Goldman’s Animal House
Posted by Larry Doyle on April 21, 2010 8:41 AM |
Trust. Would you know it if you saw it? Would you be able to distinguish real trust from the appearance of trust? Whom can you trust?
Wall Street is an industry in which trust is too often promoted, but too seldom practiced. When somebody would say to me “Trust me on this,” I would get increasingly concerned. Why? Real trust is a virtue which goes without saying.
On this note, Wall Street’s favorite punching bag Goldman Sachs is dealing with the most egregious violation of fiduciary responsibility: a violation of trust. Even if Goldman is cleared of the fraud charges brought by the SEC, Goldman is already guilty of a greater charge, that is, a violation of trust in being fully forthcoming in its disclosures.

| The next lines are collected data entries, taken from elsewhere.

DFT results

Formula	Symmetry	System	Functional	Remark	Result
NbS<sub>2</sub>Se<sub>2</sub>W	P-6m2	neutral Se monovacancy, 24-atom cell	DFT-PBE	-	density of states within about 0.4 eV of the Fermi level 0.310 states/eV per atom
eta-Hf<sub>3</sub>N<sub>2</sub>	R-3m	neutral C interstitial defect, 35-atom cell	DFT-PBE	-	density of states within about 0.4 eV of the Fermi level 0.318 states/eV per atom
cubic Laves phase Au<sub>2</sub>Na	-	Hf-for-Na substitution, 1 in 8	DFT-PBE	-	density of states within about 0.4 eV of the Fermi level 0.371 states/eV per atom
ordered In<sub>0.5</sub>Ga<sub>0.5</sub>As<sub>0.5</sub>Sb<sub>0.5</sub>	R3m	Pb-for-In substitution, 1 in 7	DFT-PBE	doubtful	density of states within about 0.4 eV of the Fermi level 0.165 states/eV per atom
Hf3NbN4	Pm-3m	neutral N vacancy (next to 4 Hf and 2 Nb), 32-atom cell	RPBE	-	density of states within about 0.4 eV of the Fermi level 0.346 states/eV per atom
FeGa<sub>2</sub>Ge<sub>2</sub>W	P-4m2	-	DFT (LDA)	-	density of states within about 0.4 eV of the Fermi level 0.698 states/eV per atom; spin polarisation near the Fermi level -19.23 %; largest spin moment on one atom 1.529 μB
Al<sub>2</sub>N<sub>5</sub>Ti<sub>3</sub>	C2/m	-	DFT (LDA)	-	density of states within about 0.4 eV of the Fermi level 0.326 states/eV per atom
CrMo<sub>2</sub>N<sub>4</sub>Nb	P-6m2	Mn-for-Cr substitution, 1 in 4	DFT-PBEsol	doubtful	density of states within about 0.4 eV of the Fermi level 0.522 states/eV per atom
CrB-type BNb	-	N-for-B substitution, 1 in 14	r2SCAN+SOC	-	density of states within about 0.4 eV of the Fermi level 0.267 states/eV per atom
InAl3C3	P-6m2	-	DFT (LDA)	-	density of states within about 0.4 eV of the Fermi level 0.262 states/eV per atom
CTiW	P3m1	neutral W interstitial, 27-atom cell	DFT-PBE	-	density of states within about 0.4 eV of the Fermi level 0.387 states/eV per atom
Ag<sub>3</sub>Cu<sub>3</sub>Sn<sub>2</sub>	Pmm2	under -0.75% of biaxial strain in the (100) plane (on the ordered crystal's own axes)	DFT-PBE	-	density of states within about 0.4 eV of the Fermi level 0.254 states/eV per atom
MoReS<sub>8</sub>W<sub>2</sub>	-	neutral S-on-W antisite defect in a sheet, 36-atom cell	r2SCAN+SOC	-	density of states within about 0.4 eV of the Fermi level 0.134 states/eV per atom
MoS<sub>4</sub>Ti	P-6m2	Hf-for-Ti substitution, 1 in 4	PBE+D3(BJ)	-	density of states within about 0.4 eV of the Fermi level 0.204 states/eV per atom
Ba<sub>2</sub>NbO<sub>6</sub>Ti	P4/mmm	Cl-for-O substitution (next to 1 Nb and 1 Ti), 16.7% Cl	DFT (LDA)	-	density of states within about 0.4 eV of the Fermi level 0.339 states/eV per atom
TlBi2	P6/mmm	Cd substituting for Tl, 1 in 12	DFT-PBE	doubtful	density of states within about 0.4 eV of the Fermi level 0.416 states/eV per atom
C<sub>3</sub>Nb<sub>2</sub>Zr	P-3m1	-	DFT-r2SCAN	-	density of states within about 0.4 eV of the Fermi level 0.295 states/eV per atom
ordered ScGe<sub>2</sub>In<sub>0.5</sub>Ga<sub>0.5</sub>Te<sub>5</sub>	P3m1	-	DFT-PBEsol	-	density of states within about 0.4 eV of the Fermi level 0.331 states/eV per atom
delta′-NNb	P6<sub>3</sub>/mmc	-	PW91	-	density of states within about 0.4 eV of the Fermi level 0.216 states/eV per atom
ordered TiMo<sub>0.75</sub>W<sub>0.25</sub>CN	P3m1	-	DFT-PBE	-	density of states within about 0.4 eV of the Fermi level 0.340 states/eV per atom; spin polarisation near the Fermi level -1.10 %; largest spin moment on one atom 0.551 μB; energy of mixing from TiWCN and TiMoCN in the P3m1 structure -0.733 meV/atom
B2 AgLi	-	-	WC	-	density of states within about 0.4 eV of the Fermi level 0.286 states/eV per atom
ordered ZrAs<sub>1.5</sub>P<sub>0.5</sub>	Pm	Hf-for-Zr substitution (site 4 of 4), 6.25% Hf	DFT-PBEsol	-	density of states within about 0.4 eV of the Fermi level 0.192 states/eV per atom
C<sub>3</sub>Hf<sub>4</sub>N	Pm-3m	neutral Hf monovacancy (next to 4 C and 2 N), 32-atom cell	DFT-PBE	-	density of states within about 0.4 eV of the Fermi level 0.180 states/eV per atom
Ge<sub>2</sub>PdPt	Pmn2<sub>1</sub>	neutral Pd monovacancy, 32-atom cell	DFT-r2SCAN	-	density of states within about 0.4 eV of the Fermi level 0.294 states/eV per atom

Can we paint Goldman with a broad brush based on this specific situation? No, not every employee at Goldman Sachs would necessarily operate in this fashion. As an institution, however, global investors are gaining a clearer picture that Goldman’s management has willingly violated the principle of trust in order to profit. European nations and investors are beginning to turn on Goldman. Will the same occur here in the U.S.?
Will state pension funds move to cut off Goldman from their approved dealer lists? For those who may not recall, the slippery slope which brought about Drexel Burnham’s downfall was littered with state funds cutting off Drexel. That crisis turned into a massive vote of no confidence in the organization based on violation of trust.
While the boys in Animal House may be able to provide a few laughs at the expense of the impressionable Flounder, America is learning a lot more about the goings on at the fraternity known as Goldman Sachs. Will Goldman be placed on “double secret probation” by their friends in Washington? There is no reason why any of this needs to be secret as America issues its own verdict.